This is an implementation of System_Programming_Project in python.
The lexer parsing of text captcha is done in 4 different phases.
-
First phase is ’Fetching’ wherein we download the text captcha file, convert it into string, parse the XML that we downloaded. Here the XML string is parsed into a Document Object Model (DOM) called as minidom. Then we retrieve the first XML tag that the parser finds with name tagName. Then send it to next phase.
-
The second phase is Cleaning. Here we mainly try to extract numbers and expected extra words like ”what”, ”who”, ”digits”, ”which”, ”number”, ”these”,etc.
-
The third phase is Scanning. Here we scan different formats of numbers,names, colours, positions, mathematical equations signs, total count, comparison words, body parts, day reference, list reference,etc which forms the most important part of the project.
-
The fourth phase is Head selection. Here we categorize into digits, relations, range of values, count of body parts, colour,name, mathematical, positional,etc based upon the results obtained from fetch and clean phases and return the processed data.

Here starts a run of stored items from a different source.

Computed values

DFT (PBEsol) run on Pb2SeTe (Pmmn), Sb substituting for Te, 1 in 8 finished: computed gap between filled and empty levels = 0.000 eV
optB88-vdW run on In7GaP3As5 (P1, #1) finished: computed gap between filled and empty levels = 0.029 eV
DFT (r2SCAN) run on AgP2VS6, Zn substituting for P in a sheet, 1 in 4 (remark: not the ground state) finished: computed gap between filled and empty levels = 0.300 eV
hybrid DFT (HSE06) run on In7P6Sb (Cm), Cd substituting for In (site 5 of 7), 1 in 21 finished: computed gap between filled and empty levels = 0.000 eV
DFT-LDA run on SbTe (P-3m1, #164), substitutional lithium on the antimony site (LiSb) (site 2 of 3), dopant: Li, 16.7% finished: computed gap between filled and empty levels = 0.000 eV
r2SCAN+D3(BJ)-ATM run on Ga2B5P6Sb (R3m, #160), neutral antimony antisite on the gallium site (SbGa) (3-fold site), 42-atom supercell finished: computed gap between filled and empty levels = 0.000 eV
BEEF-vdW run on Ga5Al3P5As3 (Pm, #6), substitutional oxygen on the phosphorus site (OP) (site 5 of 5), 1 of 10 replaced (remark: doubtful: the moment doesn't fit the electron count, so bands are partly filled on this k-mesh) finished: computed gap between filled and empty levels = 0.000 eV
hybrid DFT (HSE06) run on BaVS2O8 (R-3, #148), substitutional chromium on the vanadium site (Cr_V), 1 of 4 replaced finished: computed gap between filled and empty levels = 3.562 eV, net spin moment of the cell = 13 μB, largest spin moment on one atom = 3.424 μB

Here in this phase we mainly make use of retrieval based NLP where in required data sets are already provided in the form of list for head selection process.
-
The last part is translation which combines all 4 phases together and helps in solving text captcha challenge.
-
First we obtain text captcha from ”http://api.textcaptcha.com”.
-
Send it to fetch and clean phase to obtain required tokens.
-
Then send the token one by one to scan phase to know what kind of token it is.
-
The scanned tokens are then sent to head selection to know which all categories/levels, the tokens fall into.
-
After the head selection is done the required answer for the challenge is ready and is properly printed on the terminal window.